● **Problem description**: Go through the lines below and tally those containing the string "concentration". Respond with the number only.

Saved data entries:

Q: What does HSE06 give for CdMgO₂ [Pmmn, No. 59]?
A: The calculated VBM–CBM gap is 2.56 eV.

Q: What does r2SCAN+rVV10 give for a Ca substitutional on Sr in Ni₄Sr₃Sb₄ [I4̄2m, No. 121] (sublattice concentration 1/9)?
A: The substitution energy E_sub is 0.02 eV.

Q: What does r2SCAN+D3(BJ)-ATM give for a neutral native Al interstitial in AlAgZr₂ [P4/mmm, No. 123] (32 atoms/cell)?
A: The average DOS within approximately ±0.4 eV of the Fermi level is 0.673 states/eV per atom.

Q: What does r2SCAN give for a vanadium substitutional on W in Ni₂MoW [P4/mmm, No. 123] (sublattice concentration 1/8)?
A: The average DOS within approximately ±0.4 eV of the Fermi level is 0.915 states/eV per atom.

Task: estimate the vdW-DF2 result for a Rh substitutional on Ir in IrRb₃O₄ [I4/mmm, No. 139] (sublattice concentration 1/4).
Answer: total magnetization of the cell 8 μB and maximum local spin moment 1.058 μB

Q: What does r2SCAN give for the ZnCd₃MgTe₅ (112̄0) surface [R3m, No. 160] (6.8 Å slab)?
A: The γ_surf is 0.31 J/m2.

Q: What does r2SCAN+SOC give for the (100) surface of TaRu2Ge [I4/mmm] (8.3 Å film)?
A: The calculated VBM–CBM gap is 0.00 eV.

Task: estimate the PBEsol result for the CuCoSr₂P₂ (112̄0) surface [P6̄m2, No. 187] (7.8 Å slab).
Answer: γ_surf 1.09 J/m2

Task: estimate the r2SCAN result for a neutral Pd-on-Ni antisite (next to 3 Co and 9 Ni) in Ni₆PdCo₂ [C2/m, No. 12] (36-atom cell, chemical potentials of the pure elements).
Answer: E_form 0.23 eV

Q: What does r2SCAN give for the (010) surface of Au2Ag6Sb [Immm] (17.4 Å film)?
A: The average DOS within approximately ±0.2 eV of the Fermi level is 0.303 states/eV per atom.

Q: What does HSE06 give for a neutral Au-on-Ta antisite in CuAu₂Ta [P4/mmm, No. 123] (32-atom cell, chemical potentials of the pure elements) (remark: doubtful: it includes the strain energy of another functional's geometry)?
A: The E_form is 0.79 eV.

Q: What does r2SCAN+rVV10 give for the ZnRhY (101̄0) surface [P6̄2m, No. 189] (6.1 Å slab)?
A: The γ_surf is 1.69 J/m2.

Task: estimate the LDA result for Sb substituting for Ti in ZrTi2N4 [Cmcm] (25% Sb).
Answer: average DOS within approximately ±0.4 eV of the Fermi level 0.154 states/eV per atom

Q: What does HSE06+BSE give for NaLi3N12 [C2/m]?
A: The binding energy of the lowest Q = 0 exciton is 2.830 eV.

Q: What does PBEsol give for NiPd₃Fe₂Mn₂ [F222, No. 22]?
A: The average DOS within approximately ±0.4 eV of the Fermi level is 1.023 states/eV per atom, the spin polarization P close to the Fermi level is -40.15 % and the maximum local spin moment is 3.549 μB.

Q: What does r2SCAN give for MgSiO3 [Cm]?
A: The atomic volume is 10.1 Å³/atom.
When MgSiO3 (Pbca) is measured, the volume is 10.42 Å³/atom (diffraction).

Simulation summary

compound  case  functional  remark  result
bare Ru(0001) slab  surface Ru atom (bonded to H and 9 Ru, and to Si of the adsorbate; 0.1 Å above the adsorbate-free surface's top heavy atom; one of 3 alike) beside intact adsorbed SiH3, surface coverage 0.99 nm⁻²  RPBE ΔSCF on r2SCAN+rVV10 geometries  its lab check passed, but had no case like this; at best metastable, as a reacted form is lower  core-level Ru 3d5/2 binding energy (from the Fermi level, calibrated to one measured line) 279.72 eV; core-level Ru 3d5/2 binding-energy shift (relative to the substrate's own line) -0.27 eV
bare (110) face of RuAl  surface Ru atom (bonded to H, 6 Al and 4 Ru; level with the adsorbate-free surface's top heavy atom) beside intact adsorbed SiH3(NiPr2), surface coverage 1.00 nm⁻²  r2SCAN ΔSCF on r2SCAN+rVV10 geometries  its lab check passed, but had no case like this; its calibration, in a metal, may not carry over; at best metastable, as a reacted form is lower  core-level Ru 3d5/2 binding energy (from the Fermi level, calibrated to one measured line) 278.62 eV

Task: estimate the PET-MAD-S 1.6+D3(BJ) (machine-learned potential) result for Sc<sub>4</sub>AlN<sub>5</sub> (space group C2/m).
Answer: lowest zone-centre optic mode frequency (negative when imaginary) 218.7 cm-1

● **The answer**: 3